Shelter is a basic necessity and is the ‘base’ around which people structure their productive lives and the lives of their families. I’ll say it again: when people are forced to drop everything, uproot their families, incur moving costs, and in some cases, change jobs, the community and society pay a price that is not justified by the LLs right to maximize profit under and all circumstances.

If you want to remove the profit motive and consider shelter to be a basic citizen "right", then I would suggest supporting government-built housing for the poor. Rent control is one of the most ineffective, inefficient and costly ways of subsidizing housing for poor people. Most of the time, the truly poor see no benefit at all --it's the smart, rich, crooked types that are most successful at gaming the rent control game.

223   Peter P   2007 Mar 6, 2:59am  

I have yet to see a “well designed” rent control system that did not create severe market distortions that were UN-beneficial to the majority of the general public, as well as lots of bad incentives (to game the system).

Because any price control system will create severe market distortions.

What is fairness anyway?

224   Different Sean   2007 Mar 6, 11:59am  

astrid Says:
Fairness is irrelevant. When you rent, you’re paying for a temporary right of occupation to the true owner of the property. There’s no reason you should have any rights beyond the terms of the lease.

that's a narrow view of decently providing shelter in a society, though...

225   Different Sean   2007 Mar 6, 12:04pm  

Peter P Says:
>I have yet to see a “well designed” rent control system
> that did not create severe market distortions that were
> UN-beneficial to the majority of the general public, as
> well as lots of bad incentives (to game the system).

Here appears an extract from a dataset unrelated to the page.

Simulation summary

SrPd<sub>2</sub>Pb<sub>2</sub> (space group P4/nmm) was studied in HISS, where its calculated energy band gap equals 0.00 eV. Within rVV10, C<sub>11</sub>H<sub>7</sub>AuIN (space group P-1) (at 8 GPa) (remark: without LO-TO splitting) is found to have a highest-frequency Γ mode without LO–TO splitting of 3204 1/cm. Within PBEsol, ScCu<sub>2</sub>Zn (space group Fm-3m) is found to have an incompressibility of 113 GPa. Within PBEsol, ZrV<sub>2</sub>Te<sub>4</sub> (space group C2/m) is found to have a density of states within about 0.2 eV of the Fermi energy of 0.872 states/eV per atom and a maximum site-projected spin moment of 1.615 Bohr magnetons. famatinite Cu<sub>3</sub>SbS<sub>4</sub> was studied in LDA, where its density of states within about 0.2 eV of the Fermi energy equals 0.205 states/eV per atom. TaW<sub>5</sub>Mo (space group Fmm2) (-1.5% biaxial strain in the (001) plane) was studied in MACE-MPA-0 (machine-learned potential), where its ΔE vs. the undeformed cell equals 12.70 meV atom⁻¹ and its ⟨σ<sub>∥</sub>⟩ (tension positive) equals -8.540 GPa. Al<sub>4</sub>SiO<sub>8</sub> (space group C2/m) (-3.6% biaxial strain in the (001) plane) was studied in PBEsol, where its m<sub>h</sub>* (harmonic average over directions) equals 3.012 m₀ and its ⟨σ<sub>∥</sub>⟩ (tension positive) equals -11.78 GPa. Within HSE06, SrNb<sub>2</sub>O<sub>5</sub> (space group Cmmm) is found to have a volume of 12.3 A^3/atom. C<sub>6</sub>H<sub>4</sub>ClNO<sub>2</sub> (space group P1) was studied in HSE06+D3(BJ) (remark: without LO-TO splitting), where its highest-frequency Γ mode without LO–TO splitting equals 3249 1/cm. Within r2SCAN, GaAl6NAs6 (space group Cm) (-2.4% uniaxial strain along [100]) is found to have a ΔE vs. the undeformed cell of 3.043 meV atom⁻¹ and a uniaxial tensile stress (negative in compression) of -1.908 GPa. HgSnBi<sub>2</sub> (space group P4<sub>2</sub>/mmc) was studied in PET-OMat-S (machine-learned potential) (remark: doubtful: it relaxed to a cell whose proportions differ from the given one's by over 8%), where its heat of formation equals 0.12 eV per atom. Within G0W0+BSE, rhombohedral S (space group R-3) (-2.25% biaxial strain in the (11-20) plane) is found to have a binding energy of the first direct exciton of 0.933 eV, a R at 589 nm of 15.68 % and a 589 nm refractive index of 2.311. Experimentally, unstrained S (Fddd) has a refractive index of 2.038 (native sulphur). ScVO3 (space group Pnma) (+1% uniaxial strain along [010]) was studied in SOGGA, where its maximum site-projected spin moment equals 1.774 Bohr magnetons. Within MACE-MPA-0 (machine-learned potential), Ta<sub>2</sub>NiAs (space group P2<sub>1</sub>/m) is found to have a heat of formation of -0.37 eV per atom. Within HSE06, BaZrN<sub>2</sub> (space group P4/nmm) (-1.5% uniaxial strain along [001]) is found to have a calculated energy band gap of 2.07 eV. In the lab, unstrained BaZrN2 (P4/nmm) shows a band gap of 1.97 eV (polycrystal, optical absorption edge). Within WC, Cu3ZnAl2 (space group Imma) (-3.6% biaxial strain in the (001) plane) is found to have a calculated energy band gap of 0.00 eV. ZnO<sub>2</sub> (space group Pa-3) (+1.5% uniaxial strain along [111]) was studied in PET-MAD-S 1.6+D3(BJ) (machine-learned potential), where its ΔE vs. the undeformed cell equals 1.174 meV atom⁻¹ and its uniaxial tensile stress (negative in compression) equals 2.720 GPa. Ta<sub>5</sub>Ag (space group C2/m) was studied in PET-OMAD-S (machine-learned potential), where its incompressibility equals 182 GPa. MgZrZn (space group P4/nmm) was studied in rev-vdW-DF2, where its heat of formation equals -0.14 eV per atom. Si<sub>5</sub>S<sub>6</sub> (space group C2/m) (+1.6% uniaxial strain along [100]) was studied in HSE06, where its density of states within about 0.4 eV of the Fermi energy equals 0.232 states/eV per atom. Mg<sub>3</sub>Y<sub>4</sub>Co<sub>2</sub> (space group P2/m) was studied in LDA (remark: doubtful: it includes the strain energy of another functional's geometry), where its heat of formation equals -0.16 eV per atom. CrNi6As (space group P4/mmm) (on the lattice of CrNi6Sb) was studied in PBEsol, where its density of states within about 0.2 eV of the Fermi energy equals 1.183 states/eV per atom, its spin polarisation in the vicinity of the Fermi level equals 43.39 % and its maximum site-projected spin moment equals 2.090 Bohr magnetons. Within PET-MAD-S 1.6 (machine-learned potential), Mg<sub>2</sub>SnSiAs<sub>4</sub> (space group I-42m) (remark: without LO-TO splitting) is found to have a highest-frequency Γ mode without LO–TO splitting of 395 1/cm. Within PBEsol, CoCuAuNi2 (space group P4mm) (+0.8% biaxial strain in the (001) plane) is found to have a calculated energy band gap of 0.00 eV.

Because any price control system will create severe market distortions.

This is just more of the same neo-liberal market dogma and fundamentalism. It's like a neural network which always oscillates to the same answer no matter what the inputs.

This is completely unsubstantiated by argument. You've looked at *one* system and said therefore that all systems can't work. (And maybe the system *does* work for many, just not in your view.) This is just a nonsense. Talking about scientific reasoning, because one rocket misfires means in your logic that no rocket will ever get off the ground and there will never be a space shuttle. People invoke 'scientific reasoning' when it's convenient and then proceed to prove they don't have any, and they have a 'one size fits all' answer. Where does this neo-classical market brainwashing come from, by the way?

226   Different Sean   2007 Mar 6, 12:09pm  

In other words, it usually creates big, counter-productive moral hazards.

The only 'moral hazards' I see are exploitation of workers by landlords, unhelathy economic bubbles which are harmful to both the micro- and macro-economies, and incredible unfairness and disenfranchisement of a sector of the population for the enrichment of others. That's my definition of a 'moral hazard'. The original defn of moral hazard was from insurance companies talking about the question of whether it becomes too tempting for a businessman to torch their business and claim the insurance. It now means anything which jeopardises so-called 'free markets' apparently, as redefined on this blog.

The whole cycle of creating 'haves and have-nots' also increases crime and anomie, which I see as 'counter-productive' also.